* Your assignment *
According to the passage on separate listeners below, under what condition would AF_INET6 listeners be started?

* Passage *
I've been thinking more about this, and having separate listeners has  
some appeal.  At least as far as I've thought about it, separate  
listeners simplify the cases where the kernel RPC services have to  
adapt at run-time to what kind of networking is available in the kernel.

inet6 netids do not support mapped IPv4, as far as I can tell, so if  
we have an AF_INET listener and an IPV6ONLY AF_INET6 listener, they  
will get separate traffic streams.  It means we avoid entirely having  
to compare AF_INET addresses to mapped IPv4 AF_INET6 addresses during  
NFSv4 and NLM callbacks.  And, we can always start an AF_INET  
listener, and start AF_INET6 listeners only if IPv6 support is  
available in the kernel.

This looks more like TI-RPC's IPv6 support.

> That said, I think I'd prefer the single socket solution that we have
> now. It would certainly make life easier for migration events, and
> possibly pnfs. In neither of these cases do you know at mount time  
> what
> kind of callback service you will need later, so setting up an IPv4- 
> only
> service might turn out wrong.

I'm not familiar enough with the issues around migration to comment.   
Do you have an example of a migration event that might be problematic  
with separate listeners?

* Provided records *

Relaxed structures from a DFT study of the reaction SiH2Cl2(g) → SiH2Cl* + Cl* (dissociative adsorption) at neighbouring atoms of two dimers in one row (bare Ge and bare Ge) on otherwise H-covered Si(001)-2×1

They can include metastable forms and reference structures, such as a clean host or a free molecule. Learned potentials proposed many of the starting structures, and made any amorphous part.

A slab (Cl2Ge2H48Si111), relaxed in r2SCAN+rVV10 with the first 64 atoms held:
163
Lattice="15.3748 0 0 0 15.3748 0 0 0 27.5" pbc="T T F"
H 1.922 0.789 6
H 5.766 0.789 6
H 9.609 0.789 6
H 13.453 0.789 6
H 1.922 3.055 6
H 5.766 3.055 6
H 9.609 3.055 6
H 13.453 3.055 6
H 1.922 4.633 6
H 5.766 4.633 6
H 9.609 4.633 6
H 13.453 4.633 6
H 1.922 6.899 6
H 5.766 6.899 6
H 9.609 6.899 6
H 13.453 6.899 6
H 1.922 8.476 6
H 5.766 8.476 6
H 9.609 8.476 6
H 13.453 8.476 6
H 1.922 10.742 6
H 5.766 10.742 6
H 9.609 10.742 6
H 13.453 10.742 6
H 1.922 12.32 6
H 5.766 12.32 6
H 9.609 12.32 6
H 13.453 12.32 6
H 1.922 14.586 6
H 5.766 14.586 6
H 9.609 14.586 6
H 13.453 14.586 6
Si 1.922 1.922 6.968
Si 5.766 1.922 6.968
Si 9.609 1.922 6.968
Si 13.453 1.922 6.968
Si 1.922 5.766 6.968
Si 5.766 5.766 6.968
Si 9.609 5.766 6.968
Si 13.453 5.766 6.968
Si 1.922 9.609 6.968
Si 5.766 9.609 6.968
Si 9.609 9.609 6.968
Si 13.453 9.609 6.968
Si 1.922 13.453 6.968
Si 5.766 13.453 6.968
Si 9.609 13.453 6.968
Si 13.453 13.453 6.968
Si 0 1.922 8.327
Si 3.844 1.922 8.327
Si 7.687 1.922 8.327
Si 11.531 1.922 8.327
Si 0 5.766 8.327
Si 3.844 5.766 8.327
Si 7.687 5.766 8.327
Si 11.531 5.766 8.327
Si 0 9.609 8.327
Si 3.844 9.609 8.327
Si 7.687 9.609 8.327
Si 11.531 9.609 8.327
Si 0 13.453 8.327
Si 3.844 13.453 8.327
Si 7.687 13.453 8.327
Si 11.531 13.453 8.327
Si 3.875 0 9.684
Si 7.654 -0.001 9.687
Si 11.564 -0.001 9.684
Si 15.342 -0.001 9.686
Si 3.874 3.843 9.682
Si 7.655 3.844 9.685
Si 11.566 3.844 9.682
Si 15.345 3.843 9.682
Si 3.874 7.686 9.683
Si 7.655 7.688 9.685
Si 11.566 7.685 9.683
Si 15.342 7.688 9.685
Si 3.874 11.533 9.683
Si 7.654 11.531 9.685
Si 11.565 11.533 9.683
Si 15.344 11.532 9.684
Si 1.922 3.843 10.96
Si 9.612 3.846 10.956
Si 1.922 7.688 10.96
Si 9.613 7.683 10.957
Si 1.922 11.533 10.962
Si 9.611 11.537 10.957
Si 1.922 15.373 10.961
Si 9.611 15.373 10.961
Si 5.763 0 11.128
Si 13.451 -0.001 11.127
Si 5.761 3.839 11.121
Si 13.457 3.841 11.122
Si 5.763 7.685 11.124
Si 13.452 7.687 11.127
Si 5.76 11.539 11.123
Si 13.454 11.534 11.124
Si 1.923 1.921 12.276
Si 9.613 1.925 12.269
Si 1.922 5.765 12.275
Si 9.611 5.765 12.281
Si 1.923 9.61 12.276
Si 9.624 9.609 12.263
Si 1.923 13.453 12.281
Si 9.602 13.453 12.284
Si 5.763 1.922 12.528
Si 13.456 1.923 12.526
Si 5.751 5.759 12.522
Si 13.46 5.76 12.523
Si 5.745 9.613 12.514
Si 13.456 9.615 12.524
Si 5.758 13.456 12.536
Si 13.448 13.452 12.531
Si 7.788 9.639 13.71
Si 0.11 1.921 13.768
Si 3.733 1.92 13.772
Si 7.8 1.921 13.757
Si 11.425 1.924 13.763
Si 7.778 5.709 13.757
Si 0.111 5.765 13.769
Si 3.729 5.765 13.773
Si 11.434 5.755 13.768
Si 0.108 9.609 13.766
Si 3.729 9.611 13.778
Si 11.43 9.619 13.772
Si 0.105 13.455 13.768
Si 3.731 13.452 13.784
Si 7.787 13.477 13.773
Si 11.416 13.452 13.778
Ge 8.431 7.688 14.928
Si 0.715 0.001 14.99
Si 3.124 0.001 14.998
Si 8.409 0.017 14.991
Si 10.814 0.007 14.986
Si 0.717 3.843 14.989
Si 3.125 3.842 14.992
Si 8.408 3.821 14.999
Si 10.816 3.839 14.993
Si 0.718 7.688 14.988
Si 3.128 7.687 14.996
Si 10.878 7.685 14.987
Si 0.707 11.531 14.985
Si 3.112 11.531 14.999
Ge 8.373 11.531 15.047
Si 10.827 11.532 15.016
H 0.174 0.002 16.381
H 3.654 0.009 16.393
H 11.351 0.011 16.379
H 7.894 0.06 16.387
H 0.178 3.843 16.381
H 3.661 3.844 16.385
H 7.863 3.826 16.387
H 11.355 3.838 16.385
H 0.177 7.688 16.38
H 3.662 7.687 16.389
H 11.354 7.688 16.399
H 0.166 11.528 16.377
H 3.621 11.523 16.4
H 11.375 11.526 16.403
H 5.994 10.389 16.811
Cl 7.676 7.778 16.996
Si 7.085 11.363 17.044
Cl 6.152 13.183 17.386
H 7.856 11.018 18.259

A slab (Cl2Ge2H48Si111), relaxed in r2SCAN+rVV10 with the first 64 atoms held:
163
Lattice="15.3748 0 0 0 15.3748 0 0 0 27.5" pbc="T T F"
H 1.922 0.789 6
H 5.766 0.789 6
H 9.609 0.789 6
H 13.453 0.789 6
H 1.922 3.055 6
H 5.766 3.055 6
H 9.609 3.055 6
H 13.453 3.055 6
H 1.922 4.633 6
H 5.766 4.633 6
H 9.609 4.633 6
H 13.453 4.633 6
H 1.922 6.899 6
H 5.766 6.899 6
H 9.609 6.899 6
H 13.453 6.899 6
H 1.922 8.476 6
H 5.766 8.476 6
H 9.609 8.476 6
H 13.453 8.476 6
H 1.922 10.742 6
H 5.766 10.742 6
H 9.609 10.742 6
H 13.453 10.742 6
H 1.922 12.32 6
H 5.766 12.32 6
H 9.609 12.32 6
H 13.453 12.32 6
H 1.922 14.586 6
H 5.766 14.586 6
H 9.609 14.586 6
H 13.453 14.586 6
Si 1.922 1.922 6.968
Si 5.766 1.922 6.968
Si 9.609 1.922 6.968
Si 13.453 1.922 6.968
Si 1.922 5.766 6.968
Si 5.766 5.766 6.968
Si 9.609 5.766 6.968
Si 13.453 5.766 6.968
Si 1.922 9.609 6.968
Si 5.766 9.609 6.968
Si 9.609 9.609 6.968
Si 13.453 9.609 6.968
Si 1.922 13.453 6.968
Si 5.766 13.453 6.968
Si 9.609 13.453 6.968
Si 13.453 13.453 6.968
Si 0 1.922 8.327
Si 3.844 1.922 8.327
Si 7.687 1.922 8.327
Si 11.531 1.922 8.327
Si 0 5.766 8.327
Si 3.844 5.766 8.327
Si 7.687 5.766 8.327
Si 11.531 5.766 8.327
Si 0 9.609 8.327
Si 3.844 9.609 8.327
Si 7.687 9.609 8.327
Si 11.531 9.609 8.327
Si 0 13.453 8.327
Si 3.844 13.453 8.327
Si 7.687 13.453 8.327
Si 11.531 13.453 8.327
Si 3.881 -0.001 9.687
Si 7.656 0 9.687
Si 11.563 0 9.685
Si 15.342 0 9.684
Si 3.869 3.842 9.678
Si 7.651 3.845 9.682
Si 11.564 3.846 9.684
Si 15.342 3.842 9.68
Si 3.878 7.688 9.683
Si 7.658 7.688 9.685
Si 11.569 7.687 9.682
Si 15.344 7.688 9.682
Si 3.873 11.534 9.68
Si 7.652 11.529 9.688
Si 11.558 11.528 9.691
Si 15.341 11.532 9.683
Si 1.919 3.84 10.956
Si 9.605 3.834 10.958
Si 1.924 7.69 10.958
Si 9.616 7.697 10.958
Si 1.92 11.535 10.956
Si 9.602 11.536 10.973
Si 1.923 15.373 10.957
Si 9.611 15.362 10.962
Si 5.757 3.831 11.113
Si 13.456 3.837 11.121
Si 5.769 7.697 11.124
Si 13.457 7.692 11.124
Si 5.756 11.548 11.121
Si 13.455 11.539 11.124
Si 5.77 15.366 11.133
Si 13.453 15.371 11.125
Si 1.922 1.919 12.273
Si 9.609 1.914 12.274
Si 1.919 5.764 12.268
Si 9.625 5.772 12.268
Si 1.923 9.613 12.272
Si 9.628 9.603 12.301
Si 1.923 13.453 12.277
Si 9.593 13.45 12.297
Si 5.765 1.92 12.527
Si 13.453 1.918 12.526
Si 5.736 5.758 12.499
Si 13.468 5.761 12.513
Si 5.758 9.626 12.515
Si 13.463 9.618 12.521
Si 5.793 13.453 12.549
Si 13.442 13.455 12.534
Si 7.757 5.689 13.733
Si 0.109 1.919 13.767
Si 3.734 1.918 13.767
Si 7.797 1.908 13.767
Si 11.422 1.909 13.766
Si 0.113 5.763 13.767
Si 3.726 5.76 13.764
Si 11.447 5.752 13.759
Si 0.113 9.614 13.766
Si 3.735 9.617 13.766
Si 11.454 9.665 13.783
Si 7.769 9.819 13.762
Si 7.813 13.393 13.814
Si 11.412 13.436 13.777
Si 0.105 13.454 13.764
Si 3.743 13.454 13.763
Ge 8.484 7.757 14.647
Si 10.909 7.704 14.948
Si 0.717 3.84 14.986
Si 3.124 3.839 14.987
Si 8.423 3.82 14.994
Si 10.828 3.837 14.985
Si 0.72 7.689 14.981
Si 3.128 7.687 14.975
Si 0.715 11.536 14.988
Si 3.122 11.539 14.986
Si 10.773 11.546 15.028
Si 0.718 15.372 14.987
Si 3.127 15.371 14.986
Si 8.392 15.356 14.98
Si 10.802 15.365 14.986
Ge 8.291 11.562 15.368
H 5.727 9.693 16.278
H 0.183 0 16.38
H 3.662 0.001 16.38
H 7.872 0.017 16.38
H 11.341 0.008 16.379
H 0.181 3.844 16.38
H 3.663 3.846 16.379
H 11.357 3.85 16.381
H 7.873 3.86 16.381
H 0.191 7.687 16.377
H 3.664 7.673 16.367
H 11.239 7.675 16.402
H 0.181 11.53 16.382
H 3.656 11.535 16.383
H 11.461 11.54 16.356
Cl 7.824 8.04 17.357
Si 6.349 9.502 17.597
H 6.982 10.666 18.222
Cl 4.956 8.741 18.883

A slab (Cl2Ge2H48Si111), relaxed in r2SCAN+rVV10 with the first 64 atoms held:
163
Lattice="15.3748 0 0 0 15.3748 0 0 0 27.5" pbc="T T F"
H 1.922 0.789 6
H 5.766 0.789 6
H 9.609 0.789 6
H 13.453 0.789 6
H 1.922 3.055 6
H 5.766 3.055 6
H 9.609 3.055 6
H 13.453 3.055 6
H 1.922 4.633 6
H 5.766 4.633 6
H 9.609 4.633 6
H 13.453 4.633 6
H 1.922 6.899 6
H 5.766 6.899 6
H 9.609 6.899 6
H 13.453 6.899 6
H 1.922 8.476 6
H 5.766 8.476 6
H 9.609 8.476 6
H 13.453 8.476 6
H 1.922 10.742 6
H 5.766 10.742 6
H 9.609 10.742 6
H 13.453 10.742 6
H 1.922 12.32 6
H 5.766 12.32 6
H 9.609 12.32 6
H 13.453 12.32 6
H 1.922 14.586 6
H 5.766 14.586 6
H 9.609 14.586 6
H 13.453 14.586 6
Si 1.922 1.922 6.968
Si 5.766 1.922 6.968
Si 9.609 1.922 6.968
Si 13.453 1.922 6.968
Si 1.922 5.766 6.968
Si 5.766 5.766 6.968
Si 9.609 5.766 6.968
Si 13.453 5.766 6.968
Si 1.922 9.609 6.968
Si 5.766 9.609 6.968
Si 9.609 9.609 6.968
Si 13.453 9.609 6.968
Si 1.922 13.453 6.968
Si 5.766 13.453 6.968
Si 9.609 13.453 6.968
Si 13.453 13.453 6.968
Si 0 1.922 8.327
Si 3.844 1.922 8.327
Si 7.687 1.922 8.327
Si 11.531 1.922 8.327
Si 0 5.766 8.327
Si 3.844 5.766 8.327
Si 7.687 5.766 8.327
Si 11.531 5.766 8.327
Si 0 9.609 8.327
Si 3.844 9.609 8.327
Si 7.687 9.609 8.327
Si 11.531 9.609 8.327
Si 0 13.453 8.327
Si 3.844 13.453 8.327
Si 7.687 13.453 8.327
Si 11.531 13.453 8.327
Si 3.875 0.001 9.681
Si 7.655 -0.001 9.684
Si 11.567 0 9.681
Si 15.344 0.001 9.681
Si 3.875 3.843 9.681
Si 7.655 3.844 9.684
Si 11.567 3.843 9.681
Si 15.344 3.842 9.681
Si 3.876 7.687 9.684
Si 7.656 7.689 9.689
Si 11.559 7.689 9.688
Si 15.343 7.687 9.683
Si 3.876 11.531 9.684
Si 7.656 11.529 9.689
Si 11.559 11.53 9.689
Si 15.343 11.531 9.683
Si 1.922 0 10.957
Si 9.613 0 10.954
Si 1.922 3.843 10.957
Si 9.612 3.843 10.954
Si 1.922 7.688 10.959
Si 9.606 7.694 10.974
Si 1.922 11.53 10.959
Si 9.606 11.524 10.975
Si 5.762 0.003 11.121
Si 13.457 0.003 11.12
Si 5.762 3.84 11.121
Si 13.456 3.84 11.119
Si 5.763 7.686 11.127
Si 13.454 7.685 11.122
Si 5.763 11.531 11.127
Si 13.454 11.534 11.122
Si 1.922 1.922 12.273
Si 9.612 1.922 12.269
Si 1.92 5.764 12.272
Si 9.614 5.766 12.276
Si 1.924 9.609 12.278
Si 9.619 9.609 12.317
Si 1.921 13.454 12.273
Si 9.615 13.452 12.277
Si 5.763 1.922 12.526
Si 13.454 1.922 12.524
Si 5.755 5.76 12.521
Si 13.457 5.758 12.518
Si 5.746 9.609 12.529
Si 13.463 9.609 12.519
Si 5.755 13.458 12.521
Si 13.458 13.46 12.519
Si 7.783 13.496 13.75
Si 0.109 1.921 13.766
Si 3.733 1.922 13.768
Si 7.798 1.922 13.759
Si 11.423 1.922 13.763
Si 7.783 5.726 13.751
Si 0.107 5.762 13.763
Si 3.729 5.764 13.768
Si 11.434 5.758 13.762
Si 0.11 9.609 13.765
Si 3.727 9.609 13.784
Si 7.758 9.607 13.779
Si 11.457 9.609 13.783
Si 0.108 13.455 13.764
Si 3.73 13.454 13.769
Si 11.435 13.461 13.763
Si 0.716 0 14.986
Si 3.124 0.001 14.988
Si 8.406 0.015 14.986
Si 10.814 0.003 14.987
Si 0.716 3.843 14.986
Si 3.124 3.842 14.988
Si 8.406 3.83 14.984
Si 10.814 3.841 14.986
Si 0.709 7.684 14.983
Si 3.115 7.68 14.992
Ge 8.414 7.666 14.991
Si 10.867 7.68 14.985
Si 0.711 11.533 14.984
Si 3.118 11.537 14.994
Si 10.869 11.539 14.986
Ge 8.418 11.552 14.979
H 0.179 0 16.379
H 3.66 0.001 16.382
H 7.864 0.009 16.377
H 11.35 0.005 16.38
H 0.178 3.843 16.379
H 3.66 3.844 16.381
H 7.865 3.835 16.375
H 11.348 3.841 16.379
H 0.17 7.683 16.375
H 3.632 7.665 16.391
H 11.388 7.668 16.384
H 0.171 11.533 16.376
H 3.639 11.55 16.391
H 11.386 11.55 16.387
H 8.805 9.666 16.977
Cl 5.932 9.577 17.249
Si 7.813 9.404 18.039
H 7.944 8.075 18.659
Cl 8.068 10.825 19.485

A slab (Cl2Ge2H48Si111), relaxed in r2SCAN+rVV10 with the first 64 atoms held:
163
Lattice="15.3748 0 0 0 15.3748 0 0 0 27.5" pbc="T T F"
H 1.922 0.789 6
H 5.766 0.789 6
H 9.609 0.789 6
H 13.453 0.789 6
H 1.922 3.055 6
H 5.766 3.055 6
H 9.609 3.055 6
H 13.453 3.055 6
H 1.922 4.633 6
H 5.766 4.633 6
H 9.609 4.633 6
H 13.453 4.633 6
H 1.922 6.899 6
H 5.766 6.899 6
H 9.609 6.899 6
H 13.453 6.899 6
H 1.922 8.476 6
H 5.766 8.476 6
H 9.609 8.476 6
H 13.453 8.476 6
H 1.922 10.742 6
H 5.766 10.742 6
H 9.609 10.742 6
H 13.453 10.742 6
H 1.922 12.32 6
H 5.766 12.32 6
H 9.609 12.32 6
H 13.453 12.32 6
H 1.922 14.586 6
H 5.766 14.586 6
H 9.609 14.586 6
H 13.453 14.586 6
Si 1.922 1.922 6.968
Si 5.766 1.922 6.968
Si 9.609 1.922 6.968
Si 13.453 1.922 6.968
Si 1.922 5.766 6.968
Si 5.766 5.766 6.968
Si 9.609 5.766 6.968
Si 13.453 5.766 6.968
Si 1.922 9.609 6.968
Si 5.766 9.609 6.968
Si 9.609 9.609 6.968
Si 13.453 9.609 6.968
Si 1.922 13.453 6.968
Si 5.766 13.453 6.968
Si 9.609 13.453 6.968
Si 13.453 13.453 6.968
Si 0 1.922 8.327
Si 3.844 1.922 8.327
Si 7.687 1.922 8.327
Si 11.531 1.922 8.327
Si 0 5.766 8.327
Si 3.844 5.766 8.327
Si 7.687 5.766 8.327
Si 11.531 5.766 8.327
Si 0 9.609 8.327
Si 3.844 9.609 8.327
Si 7.687 9.609 8.327
Si 11.531 9.609 8.327
Si 0 13.453 8.327
Si 3.844 13.453 8.327
Si 7.687 13.453 8.327
Si 11.531 13.453 8.327
Si 3.874 0.001 9.681
Si 7.656 -0.001 9.684
Si 11.567 0 9.681
Si 15.343 0.001 9.682
Si 3.874 3.843 9.681
Si 7.656 3.844 9.684
Si 11.567 3.843 9.681
Si 15.343 3.843 9.682
Si 3.875 7.687 9.683
Si 7.657 7.689 9.688
Si 11.559 7.689 9.689
Si 15.341 7.687 9.683
Si 3.875 11.531 9.683
Si 7.657 11.529 9.688
Si 11.56 11.53 9.689
Si 15.341 11.532 9.683
Si 1.922 0 10.958
Si 9.614 0 10.954
Si 1.921 3.843 10.957
Si 9.614 3.843 10.954
Si 1.921 7.687 10.958
Si 9.606 7.694 10.974
Si 1.921 11.531 10.958
Si 9.607 11.526 10.974
Si 5.762 0.003 11.12
Si 13.456 0.002 11.122
Si 5.762 3.84 11.119
Si 13.455 3.841 11.122
Si 5.763 7.685 11.124
Si 13.453 7.686 11.126
Si 5.763 11.533 11.125
Si 13.453 11.533 11.125
Si 1.922 1.922 12.274
Si 9.612 1.922 12.269
Si 1.919 5.765 12.272
Si 9.614 5.766 12.276
Si 1.92 9.609 12.274
Si 9.62 9.61 12.315
Si 1.921 13.453 12.274
Si 9.614 13.453 12.277
Si 5.764 1.922 12.525
Si 13.453 1.922 12.526
Si 5.757 5.76 12.519
Si 13.454 5.76 12.523
Si 5.749 9.609 12.522
Si 13.459 9.61 12.525
Si 5.757 13.459 12.52
Si 13.456 13.458 12.524
Si 7.784 5.73 13.749
Si 0.109 1.921 13.767
Si 3.734 1.921 13.767
Si 7.798 1.922 13.759
Si 11.421 1.922 13.765
Si 0.107 5.763 13.766
Si 3.732 5.761 13.765
Si 11.429 5.761 13.768
Si 0.11 9.611 13.768
Si 3.728 9.61 13.773
Si 7.76 9.612 13.772
Si 11.45 9.61 13.79
Si 0.109 13.454 13.767
Si 3.732 13.454 13.767
Si 7.784 13.491 13.75
Si 11.43 13.457 13.769
Si 0.717 0 14.988
Si 3.126 0 14.988
Si 8.403 0.013 14.984
Si 10.811 0.003 14.988
Si 0.717 3.843 14.987
Si 3.125 3.842 14.988
Si 8.403 3.832 14.983
Si 10.811 3.841 14.987
Si 0.711 7.685 14.986
Si 3.118 7.683 14.981
Ge 8.404 7.671 14.992
Si 10.857 7.682 14.997
Si 0.717 11.533 14.989
Si 3.126 11.534 14.992
Si 10.857 11.537 14.998
Ge 8.403 11.55 14.995
H 5.854 9.494 16.192
H 0.181 0 16.381
H 3.662 0 16.381
H 7.861 0.01 16.375
H 11.346 0.007 16.381
H 0.181 3.843 16.381
H 3.662 3.846 16.381
H 7.86 3.836 16.374
H 11.345 3.839 16.381
H 0.18 7.685 16.381
H 3.645 7.673 16.38
H 11.383 7.667 16.393
H 0.179 11.532 16.382
H 3.665 11.537 16.384
H 11.385 11.552 16.393
H 6.21 7.455 17.539
Si 6.159 8.927 17.52
Cl 7.968 9.658 18.142
Cl 4.707 9.548 18.819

* Task solution *
Only if IPv6 support is available in the kernel.